Not only are paints and canvas costly, but a composer has to pay all the costs of having parts separated and copied; this can run into thousands of dollars for a full orchestra work. If not for subsidies, ticket prices would be even higher, and there would be no special discounts for the elderly, the incapacitated, and students of any age.

Looking at arts funding in historical perspective, every single piece Mozart wrote as an adult was written for the Archbishop of Salzburg or the Emperor of Austria, with the exception of a few commissions for cities such as Prague. If not for kings and their ilk, there would have been no one to support him at all.

Musicians couldn't simply sell their compositions on the open market, because there wasn't one. Haydn spent virtually his entire life as the house music director for Count Esterhazy; he was famous, all right, but that didn't translate into money.

It is a commonplace of musicology that Beethoven was the first composer ever to have been subsidized to compose at his own pace, work on compositions he chose rather than commissions, and conduct them when and where he liked, and he achieved that only in late middle age.

Theatre companies existed as house companies for noblemen, with the exception of troupes like Schikaneder's, known principally for their vulgarity and operating always on the edge of bankruptcy. I am not saying that this was desirable, only that if not for such patronage we would not have these works of art at all.

A recent example of an artist who received NEA subsidies was John Corigliano, who used them to write both the Aids Symphony and Ghosts of Versailles, both great works in my opinion. I recently saw a wonderful evening of storytelling, which is organized for free by a friend of mine; subsidies pay minimal fees to the performers and rental of the space. If ticket prices had to cover all of this, they'd be prohibitive.

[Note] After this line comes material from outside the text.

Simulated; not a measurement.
{"formula": "Rb2CrU2Se6", "space_group": "C2/m", "property": "magnetic ground state among collinear orders", "method": {"name": "r²SCAN+rVV10", "program": "dft", "known_error": "On compounds of Ce, Yb and the actinides in our tests, it told rightly whether a magnet has a net moment or is an antiferromagnet in 29 of 41, and gave moments to 30 of 43 that have no magnetic order. Its competing phases and elements may have used any of our builds. Put on one zero, their energies agreed within 0.13 meV per atom in nine of ten, but about one magnetic run in fifty ended in another state."}, "notes": ["The moments are spins alone, and a site's is that within a sphere whose radius is about 0.4 of its atom's shortest bond.", "A label such as Se1 counts that element's sites, in the structure's order.", "The values with spin–orbit coupling rest on a further run, with no atom moved and the spins started along c. All the others leave it out. A small change in an actinide's spin doesn't show that the coupling matters little.", "A partly filled 5f shell has several states in r²SCAN, and a calculation can end in one that is up to 0.1 eV per atom above the lowest, with another gap and another ranking of the magnetic orders.", "The moments on uranium are the spins alone, without the orbital moment, which opposes the spin and is usually as large or larger. The real moments on uranium, and their order, may be quite different, or they may vanish.", "The fillings of the 5f orbitals in these states weren't compared, so some of the difference between them may not be a coupling of the spins.", "r²SCAN puts the filled 5f levels of uranium too high and the empty ones too low, so the real gap may be much wider than r²SCAN's.", "The ground state's two gaps alone don't show whether spin–orbit coupling has inverted the bands."], "caution": "Some of these results are doubtful; see the notes after them.", "structure": {"cell": {"a": 7.124, "b": 12.028, "c": 8.406, "beta": 107}, "sites": [["Rb", "4g", 0, 0.1727, 0], ["Cr", "2c", 0, 0, 0.5], ["U", "4h", 0, 0.3326, 0.5], ["Se", "4i", 0.2418, 0, 0.3133], ["Se", "8j", 0.2208, 0.1538, 0.6904]], "relaxed_in": "r²SCAN+rVV10", "starting_structure": "a calculated one from the Alexandria database"}, "values": {"magnetic_order": "ferromagnetic", "kind_of_order_is_decided_in_this_method": true, "net_moment_μB_per_formula_unit": 8.0, "magnetisation_T": 0.27, "site_moments_μB": {"Cr": 3.15, "U": 2.3, "Se1": -0.08, "Se2": -0.08}, "with_spin_orbit": {"sizes_of_spin_moments_μB": {"Cr": 3.18, "U": 2.14}, "net_spin_moment_μB_per_formula_unit": 7.77}, "without_it_on_the_same_k_points": {"sizes_of_spin_moments_μB": {"Cr": 3.15, "U": 2.3}, "net_spin_moment_μB_per_formula_unit": 8.0}, "list_of_orders": [{"order": "parallel spins", "energy_meV_per_magnetic_atom": 0}, {"order": "spins opposed in none of the Cr–U pairs at 4.00 Å, none of the U–U pairs at 4.03 Å, half at 4.08 Å and all at 8.35 Å", "energy_meV_per_magnetic_atom": 3.3}, {"order": "spins opposed in none of the Cr–U pairs at 4.00 Å, all of the U–U pairs at 4.03 Å, half at 4.08 Å and half at 8.35 Å", "energy_meV_per_magnetic_atom": 8.0}, {"order": "spins opposed in all of the Cr–U pairs at 4.00 Å, all of the U–U pairs at 4.03 Å, half at 4.08 Å and half at 8.35 Å", "energy_meV_per_magnetic_atom": 33}, {"order": "Cr opposed to U (spins opposed in all of the Cr–U pairs at 4.00 Å, none of the U–U pairs at 4.03 Å, none at 4.08 Å and none at 8.35 Å)", "energy_meV_per_magnetic_atom": 47}]}, "ground_state": {"method": "r²SCAN+rVV10", "program": "dft", "energy_above_hull_meV_per_atom": 48}, "notes_on_the_results": {"notes": ["By their coarse meshes of k-points, the list's energies can be several meV off.", "This is the lowest state found from 11 collinear starts. The list's distances and energies, per Cr or U atom, are from rougher runs with fewer k-points, on the structure relaxed from parallel spins. With the two compared states relaxed and with the full k-points, the best other state of short period (spins opposed in none of the Cr–U pairs at 4.00 Å, all of U–U at 4.03 Å, half at 4.08 Å and half at 8.35 Å) lies 21 meV per Cr or U atom higher. An order that turns over less often, as with two layers up and two down, or unevenly, as with one spin in four, lies closer to parallel spins, at +15.6 meV per Cr or U atom with the full k-points, but isn't counted as the best other state. The list leaves out further states, from +10.5 up."]}}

Short story time: My father was a professional opera singer, now semi-retired. He sang chorus and small parts at the Metropolitan Opera for 31 years, and at the NYC Opera before that. Contrary to popular opinion, this was a full-time career; rehearsals five days a week, usually 9-3 or 10-5, and performances six or seven times a week (two on Saturdays).

To make a little extra money, he sang in a professional church choir on Sundays. He was home so seldom that I didn't recognize him when I was little.

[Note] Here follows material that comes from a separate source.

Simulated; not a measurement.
{"formula": "Li3TaO4", "space_group": "C2/c", "property": "surface energy and band edges", "of": {"face": "(1 1 0)", "termination": "Li2O2, with Li at 0.42 Å beneath it as cut"}, "method": {"name": "r²SCAN on a slab, with HSE06 for the band edges that are marked so", "program": "dft", "known_error": "In our tests on ten faces, ionisation energies were on average 0.4 eV off in HSE06 and 0.8 in r²SCAN, and up to 1.1 and 1.7 too low (MgO), and seven faces' affinities 0.3 and 0.4 eV off on average, and up to 0.9 and 1.2; the surface energy is untested."}, "notes": ["The band edges are the crystal's own, and leave out the face's states in the gap.", "The cut breaks 37.9 Li–O (2.03 to 2.44 Å) bonds per nm², for the two new faces together.", "The slab is bare and stoichiometric. A learned potential (PET-OMat) chose its cut and starting positions, from which r²SCAN relaxed it, with its middle held. A reconstruction may have been missed.", "The values leave out spin–orbit coupling.", "The remaining notes are on the crystal's structure and ground state.", "In a wide-gap oxide of Ti, V, Nb, Ta, Mo or W, the gap in r²SCAN is typically 0 to 15% below the measured edge of absorption, by our tests."], "caution": "Some of these results are doubtful; see the notes after them.", "structure": {"cell": {"a": 8.481, "b": 8.495, "c": 9.28, "beta": 117.08}, "sites": [["Li", "8f", 0.0411, 0.1021, 0.1251], ["Li", "8f", 0.1809, 0.3767, 0.3636], ["Li", "8f", 0.1868, 0.1186, 0.8863], ["Ta", "8f", 0.0796, 0.3583, 0.6248], ["O", "8f", 0.0578, 0.3905, 0.1126], ["O", "8f", 0.0605, 0.1373, 0.6178], ["O", "8f", 0.1657, 0.3761, 0.8625], ["O", "8f", 0.1956, 0.1249, 0.3678]], "relaxed_in": "r²SCAN", "starting_structure": "a measured one from the Crystallography Open Database", "slab": {"atoms": 96, "thickness_A": 16.9, "surface_cell": {"a": 6.0, "b": 9.28, "gamma": 108.8}}}, "values": {"surface_energy_J_per_m2": 0.95, "ionisation_energy_eV": 6.21, "electron_affinity_eV": 1.05, "ionisation_energy_hse06_eV": 6.97, "electron_affinity_hse06_eV": 0.73, "gap_at_face_eV": 4.69, "filled_surface_states_above_valence_top_eV": 0.33, "empty_surface_states_below_conduction_bottom_eV": 0.13, "tensile_surface_stress_averaged_over_directions_N_per_m": -0.8, "outer_atoms_move_out_from_slab_middle_A": {"O": 0.0, "Li": {"least": -0.53, "greatest": -0.32}}}, "ground_state": {"method": "r²SCAN", "program": "dft", "energy_above_hull_meV_per_atom": 0, "magnetic_order": "none"}, "notes_on_the_results": {"notes": ["Relaxing moves Li atoms by up to 1.4 Å, so the values are of a face that has rearranged, and may no longer end as it was cut."]}, "run_times": {"this_property": ["The learned potential PET-OMat, first guess at the structure, which DFT may not use (32 atoms): 11 s on 4 vCPUs (AMD EPYC).", "The learned potential PET-OMat, screening and relaxations of candidate slabs, 4 runs: from 1.9 min (at most 128 atoms, 1 face) to 10 min (at most 128 atoms, 14 faces) on 16 vCPUs (AMD EPYC), summing to 20 min.", "r²SCAN relaxation in a fixed cell, 6 runs (cell with vacuum): from 67 s (64 atoms, 6 k-points, 7 steps) to 3.9 min (160 atoms, 4 k-points, 3 steps) on 16 vCPUs, summing to 13 min.", "r²SCAN single point, 10 runs: from 7 s (32 atoms, 60 k-points) to 2.0 min (160 atoms, 9 k-points, cell with vacuum) on 16 vCPUs, summing to 7.0 min.", "r²SCAN single point, 2 runs (32 atoms): 17 s (48 k-points) and 19 s (54 k-points) on 4 vCPUs (AMD EPYC).", "r²SCAN single point with band energies, 3 runs (cell with vacuum): from 1.8 min (96 atoms, 16 k-points, bands at 20 k-points) to 7.8 min (160 atoms, 9 k-points, bands at 17 k-points) on 16 vCPUs, summing to 12 min.", "r²SCAN single point with band energies, 2 runs (32 atoms, bands at 1 k-point): 12 s (18 k-points) and 16 s (30 k-points) on 4 vCPUs (AMD EPYC).", "HSE06 single point with band energies (32 atoms, 18 k-points, bands at 3 k-points): 73 s on 16 vCPUs (AMD EPYC).", "HSE06 single point, 3 runs (4 k-points, cell with vacuum): from 5.8 min (64 atoms) to 16 min (96 atoms) on 16 vCPUs, summing to 31 min.", "Together these used 23 vCPU-hours.", "These runs were for 3 cuts of its faces together."]}}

The Met chorus was unionized right about the time he joined, because Rudolf Bing, the general manager (rest in peace, Mr. B.) actually brought the union in. Even so, in the summertimes before the 80's, there was no summer season, so he was a restaurant steward at Jones Beach. We were pretty poor. There was always food on the table, but our cars were beaters with holes rusted through the floor, and there was never any money for things like fancy summer camps or more than one pair of school shoes. Thank God my mother could sew.

Now here comes the important part: the Metropolitan Opera Company is actually run by its Board of Directors, who are super-wealthy socialites. For them, directorships are marks of social achievement and indications of having "arrived."

The work is done by the General Manager and his staff, but the Board makes all company-wide decisions. No, they do not necessarily have any qualifications because they are not appointed for business reasons, and the MOC is not a publicly held company, so they are answerable to no one.

In 1969, there was a contract dispute between the house unions and the board, and the directors responded with a lockout. Since they were not financially dependent on the company's operation, they were perfectly willing to keep the house shut indefinitely.

I had never seen my mother cry before, but I did on the day that she got to the back of the pantry and we were on the last can, and there was no more food and no more money. My father was working any job he could find, mostly manual labor, and my mother got a part-time job typing, but they had to write to the bank holding our mortgage and beg them not to foreclose.

The Met was closed for an entire season. It opened again only because the President of the United States personally intervened and shamed the board into resuming operation.

Still think we can depend on the goodwill of the private sector to keep art and artists alive?